▸ Task description:
Use the personal essay to answer these.
(a) How many years of military service does the writer mention?
(b) What used to accompany the writer's flipping the bird at the world?
(c) After the move to which state did the writer's wife earn more than the combined salaries from the radio station and newspaper?

▸ Text passage:

Let me apologize in advance.
There are days when I present my middle finger at you.
Not you personally.
I mean all of you at the same time. As in the world. There are days I still flip off the entirety of planet earth. But not so much in a mean, hateful manner, my bird is out there in a fun, maniacal laugh sort of way. I’m me, getting to be me all day, everyday, all year long and there is no one left to stop me. The kind of defiance I lived my whole life to attain.
If I subscribed to the concept of regret, the bummer is I wish I arrived in this place far sooner. However, part of the grand lesson is — life doesn’t work that way. Pain, suffering, depression, anger, fear and hate will certainly dominate most human brains, until enough wisdom is gained to triumph over those very real life experiences.
If we’re lucky, we all start off in youth as happy, life loving kids ready to conquer the world. My childhood was interrupted with some unpleasant years, but the other side of that adversity made for a tremendous set of teenage years. Then six years of military service and a marriage to my dream girl and two really cool kids.
According the American Dream (TM) patent pending, I had won at life and the rest is puppies and rainbows, right?
Not so much.
So, here is the second admission. My flipping the bird at you and the world wasn’t always in fun. It used to be accompanied by rage. Unending rage that the supposedly angry Incredible Hulk would be proud and envious to have.
The weird social expectations assigned to me at birth were not being met and I was not checking off very many of the required boxes. Breadwinner? Well, only for the first couple years of the marriage. After the move to Wyoming, the Mrs. crushed the combined salaries from both the radio station and newspaper. As a feminist, who always wanted his wife to succeed — I got used to the idea, but it wasn’t as easy as I told myself it would be.

▸ Exercise data:
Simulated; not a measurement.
{"formula": "TiW", "space_group": "Pmmn", "property": "surface energy and work function", "of": {"face": "(0 1 1)", "termination": "half a plane of Ti, with TiW at 1.06 Å beneath it as cut"}, "method": {"name": "r²SCAN on a slab", "program": "dft", "known_error": "In our r²SCAN tests, work functions were 0.2 eV too low on average and up to 0.7 (37 faces of 16 crystals), and five elements' mean surface energies within 21% of measurement; compounds' are untested."}, "notes": ["The surface stress is rough: in our test on one face of a metal, it went from 0.8 to 1.9 N/m with the mesh and the thickness.", "The cut leaves half of one plane on each side, and a face that ends in a whole plane can have very different values.", "The slab is bare and stoichiometric. A learned potential (PET-OMat) chose its cut and starting positions, from which r²SCAN relaxed it. A reconstruction may have been missed, and no other thickness was tried.", "The values leave out spin–orbit coupling."], "structure": {"origin_choice": 2, "cell": {"a": 3.167, "b": 4.487, "c": 9.157}, "sites": [["Ti", "2a", 0.25, 0.25, 0.0235], ["Ti", "2b", 0.25, 0.75, 0.2525], ["W", "2a", 0.25, 0.25, 0.4944], ["W", "2b", 0.25, 0.75, 0.7412]], "relaxed_in": "r²SCAN", "starting_structure": "a calculated one from the Open Quantum Materials Database", "slab": {"atoms": 24, "thickness_A": 12.1, "surface_cell": {"a": 3.17, "b": 10.2, "gamma": 90.0}}}, "values": {"surface_energy_J_per_m2": 2.51, "work_function_eV": 3.66, "tensile_surface_stress_averaged_over_directions_N_per_m": 2.9, "outer_atoms_move_out_from_slab_middle_A": {"Ti": -0.2}}, "ground_state": {"method": "r²SCAN", "program": "dft", "energy_above_hull_meV_per_atom": 52, "magnetic_order": "none"}, "notes_on_the_results": {"notes": ["The cut breaks 24.8 Ti–Ti (2.78 to 3.07 Å), 24.8 Ti–W (2.75 to 3.42 Å) and 12.4 W–W (2.75 to 3.18 Å) bonds per nm², for the two new faces together.", "Another cut of this face gives 2.7 J/m², as the mean of its two sides.", "The remaining notes are on the crystal's structure and ground state.", "Another structure of this formula, one from OQMD in space group Cmmm, lies 7 meV per atom below the crystal."]}, "run_times": {"this_property": ["The learned potential PET-OMat, first guess at the structure, which DFT may not use (8 atoms): 7 s on 4 vCPUs (AMD EPYC).", "The learned potential PET-OMat, screening and relaxations of candidate slabs, 3 runs (at most 112 atoms): from 26 s (1 face) to 2.7 min (12 faces) on 16 vCPUs, summing to 3.9 min.", "r²SCAN relaxation in a fixed cell, 4 runs (cell with vacuum): from 35 s (24 atoms, 48 k-points, 7 steps) to 2.7 min (24 atoms, 48 k-points, 6 steps) on 16 vCPUs, summing to 5.0 min.", "r²SCAN single point, 7 runs: from 9 s (8 atoms, 1,620 k-points) to 58 s (24 atoms, 108 k-points, cell with vacuum) on 16 vCPUs, summing to 4.0 min.", "Together these used 3.4 vCPU-hours.", "These runs were for 4 cuts of its faces together."]}}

▸ Exercise solution:
(a) Six years.
(b) Rage, described as unending.
(c) Wyoming.